- WORK ITEM: State how many lines in the listing below hold "PBEsol", with no other words.

- ENTRIES SUPPLIED:
Relaxed structures: Cd2OSe

Films of Cd2OSe with (100) faces were cut to different thicknesses. Each has the bulk's composition, and bare surfaces. Indices refer to the conventional cell of the ordered crystal (Cmc21). The in-plane lattice was held at the bulk's, and all atoms relaxed.

The (100) surface of Cd2OSe (Cmc21), 3.7 Å film, relaxed in r2SCAN:
16
Lattice="6.2613 0 0 0 13.7925 0 0 0 14.8661" pbc="T T F"
O 1.037 5.875 5.881
O 4.167 7.918 5.881
Cd 3 6.238 6.443
Cd 6.131 7.555 6.443
Se 1.307 1.906 6.632
Se 4.438 11.887 6.632
Cd 0.184 4.183 6.79
Cd 3.315 9.61 6.79
Cd 3.315 2.714 8.076
Cd 0.184 11.079 8.076
Se 4.438 4.99 8.234
Se 1.307 8.802 8.234
Cd 6.131 0.658 8.423
Cd 3 13.134 8.423
O 4.167 1.021 8.985
O 1.037 12.771 8.985

The (100) surface of Cd2OSe (Cmc21), 3.7 Å film, relaxed in PBEsol:
16
Lattice="6.2163 0 0 0 13.7415 0 0 0 14.8661" pbc="T T F"
O 1.033 5.868 5.915
O 4.141 7.874 5.915
Cd 2.986 6.202 6.513
Cd 6.094 7.54 6.513
Se 1.294 1.924 6.588
Se 4.402 11.818 6.588
Cd 0.177 4.182 6.825
Cd 3.285 9.559 6.825
Cd 3.285 2.689 8.041
Cd 0.177 11.053 8.041
Se 4.402 4.947 8.278
Se 1.294 8.794 8.278
Cd 6.094 0.669 8.353
Cd 2.986 13.073 8.353
O 4.141 1.003 8.951
O 1.033 12.739 8.951

The (100) surface of Cd2OSe (Cmc21), 5.6 Å film, relaxed in r2SCAN:
24
Lattice="6.2613 0 0 0 13.7925 0 0 0 16.7322" pbc="T T F"
Se 1.003 2.306 6.22
Se 4.134 11.486 6.22
O 1.029 5.665 6.72
O 4.159 8.127 6.72
Cd 2.742 6.702 6.763
Cd 5.872 7.091 6.763
Cd 3.445 2.407 6.862
Cd 0.314 11.386 6.862
Cd 0.301 0.894 8.366
O 4.335 1.108 8.366
Cd 0.7 4.117 8.366
Se 4.206 4.606 8.366
Se 1.075 9.187 8.366
Cd 3.831 9.676 8.366
O 1.204 12.684 8.366
Cd 3.432 12.898 8.366
Cd 3.445 2.407 9.87
Cd 0.314 11.386 9.87
O 1.029 5.665 10.012
Cd 2.742 6.702 9.97
Cd 5.872 7.091 9.97
O 4.159 8.127 10.012
Se 1.003 2.306 10.512
Se 4.134 11.486 10.512

The (100) surface of Cd2OSe (Cmc21), 5.6 Å film, relaxed in PBEsol:
24
Lattice="6.2163 0 0 0 13.7415 0 0 0 16.7322" pbc="T T F"
Se 0.978 2.324 6.232
Se 4.086 11.417 6.232
O 1.036 5.63 6.709
O 4.144 8.112 6.709
Cd 2.733 6.685 6.785
Cd 5.841 7.056 6.785
Cd 3.401 2.418 6.887
Cd 0.293 11.323 6.887
Cd 0.314 0.906 8.366
O 4.303 1.1 8.366
Cd 0.69 4.091 8.366
Se 4.189 4.596 8.366
Se 1.081 9.146 8.366
Cd 3.798 9.65 8.366
O 1.195 12.641 8.366
Cd 3.422 12.836 8.366
Cd 3.401 2.418 9.845
Cd 0.293 11.323 9.845
Cd 2.733 6.685 9.947
Cd 5.841 7.056 9.947
O 1.036 5.63 10.023
O 4.144 8.112 10.023
Se 0.978 2.324 10.5
Se 4.086 11.417 10.5

The (100) surface of Cd2OSe (Cmc21), 7.5 Å film, relaxed in r2SCAN:
32
Lattice="6.2613 0 0 0 13.7925 0 0 0 18.5983" pbc="T T F"
O 0.982 5.667 5.553
O 4.112 8.126 5.553
Cd 2.797 6.567 5.682
Cd 5.928 7.225 5.682
Se 1.002 1.8 7.011
Se 4.133 11.992 7.011
Se 4.186 4.665 7.169
Se 1.055 9.128 7.169
Cd 0.627 4.383 7.285
Cd 3.758 9.41 7.285
Cd 3.365 2.286 7.909
Cd 0.234 11.507 7.909
O 1.078 5.719 9.062
O 4.209 8.074 9.062
Cd 0.151 0.863 9.318
Cd 3.281 6.033 9.28
Cd 0.151 7.759 9.28
Cd 3.281 12.929 9.318
O 4.209 1.178 9.537
O 1.078 12.615 9.537
Cd 0.234 4.611 10.69
Cd 3.365 9.182 10.69
Cd 3.758 2.513 11.314
Cd 0.627 11.279 11.314
Se 1.055 2.232 11.429
Se 4.186 11.561 11.429
Se 4.133 5.096 11.587
Se 1.002 8.697 11.587
Cd 5.928 0.329 12.916
Cd 2.797 13.463 12.916
O 4.112 1.229 13.045
O 0.982 12.563 13.045

The (100) surface of Cd2OSe (Cmc21), 7.5 Å film, relaxed in PBEsol:
32
Lattice="6.2163 0 0 0 13.7415 0 0 0 18.5983" pbc="T T F"
O 0.971 5.633 5.573
O 4.079 8.109 5.573
Cd 2.764 6.56 5.738
Cd 5.872 7.182 5.738
Se 0.994 1.82 7
Se 4.102 11.922 7
Se 4.161 4.668 7.195
Se 1.053 9.074 7.195
Cd 0.622 4.376 7.323
Cd 3.73 9.366 7.323
Cd 3.325 2.31 7.926
Cd 0.217 11.432 7.926
O 1.078 5.702 9.089
O 4.186 8.039 9.089
Cd 0.171 0.873 9.289
Cd 3.279 5.998 9.31
Cd 0.171 7.744 9.31
Cd 3.279 12.868 9.289
O 4.186 1.169 9.509
O 1.078 12.573 9.509
Cd 0.217 4.561 10.672
Cd 3.325 9.181 10.672
Cd 3.73 2.495 11.275
Cd 0.622 11.246 11.275
Se 1.053 2.203 11.404
Se 4.161 11.539 11.404
Se 4.102 5.051 11.599
Se 0.994 8.691 11.599
Cd 5.872 0.311 12.86
Cd 2.764 13.43 12.86
O 4.079 1.238 13.026
O 0.971 12.503 13.026

The (100) surface of Cd2OSe (Cmc21), 9.3 Å film, relaxed in r2SCAN:
40
Lattice="6.2613 0 0 0 13.7925 0 0 0 20.4644" pbc="T T F"
Se 0.848 2.4 6.166
Se 3.978 11.393 6.166
O 1.069 5.679 6.707
O 4.2 8.113 6.707
Cd 2.85 6.611 6.776
Cd 5.981 7.181 6.776
Cd 3.175 2.442 7.085
Cd 0.044 11.351 7.085
Cd 0.112 0.841 8.097
Cd 3.242 12.951 8.097
Se 4.193 4.606 8.271
Se 1.063 9.186 8.271
O 4.209 1.086 8.419
Cd 0.638 4.312 8.377
Cd 3.768 9.481 8.377
O 1.079 12.707 8.419
Se 1.122 2.306 10.232
Cd 3.881 2.317 10.232
O 1 5.709 10.232
Cd 3.107 6.188 10.232
Cd 6.237 7.605 10.232
O 4.131 8.084 10.232
Cd 0.75 11.475 10.232
Se 4.252 11.486 10.232
O 4.209 1.086 12.046
O 1.079 12.707 12.046
Cd 0.638 4.312 12.087
Cd 3.768 9.481 12.087
Se 4.193 4.606 12.193
Se 1.063 9.186 12.193
Cd 0.112 0.841 12.368
Cd 3.242 12.951 12.368
Cd 3.175 2.442 13.38
Cd 0.044 11.351 13.38
Cd 2.85 6.611 13.688
Cd 5.981 7.181 13.688
O 1.069 5.679 13.757
O 4.2 8.113 13.757
Se 0.848 2.4 14.298
Se 3.978 11.393 14.298

The (100) surface of Cd2OSe (Cmc21), 9.3 Å film, relaxed in PBEsol:
40
Lattice="6.2163 0 0 0 13.7415 0 0 0 20.4644" pbc="T T F"
Se 0.813 2.441 6.205
Se 3.921 11.3 6.205
O 1.074 5.648 6.702
O 4.183 8.093 6.702
Cd 2.848 6.584 6.817
Cd 5.956 7.158 6.817
Cd 3.114 2.437 7.151
Cd 0.005 11.304 7.151
Cd 0.129 0.856 8.114
Cd 3.237 12.886 8.114
Se 4.168 4.585 8.297
Se 1.06 9.156 8.297
O 4.183 1.073 8.432
Cd 0.628 4.296 8.387
Cd 3.737 9.445 8.387
O 1.075 12.669 8.432
Se 1.13 2.309 10.232
Cd 3.867 2.333 10.232
O 0.984 5.684 10.232
Cd 3.088 6.155 10.232
Cd 6.196 7.586 10.232
O 4.092 8.058 10.232
Cd 0.758 11.409 10.232
Se 4.238 11.432 10.232
O 4.183 1.073 12.033
O 1.075 12.669 12.033
Cd 0.628 4.296 12.077
Cd 3.737 9.445 12.077
Se 4.168 4.585 12.168
Se 1.06 9.156 12.168
Cd 0.129 0.856 12.35
Cd 3.237 12.886 12.35
Cd 3.114 2.437 13.314
Cd 0.005 11.304 13.314
Cd 2.848 6.584 13.648
Cd 5.956 7.158 13.648
O 1.074 5.648 13.762
O 4.183 8.093 13.762
Se 0.813 2.441 14.259
Se 3.921 11.3 14.259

- ANSWER TO THE PROBLEM: 4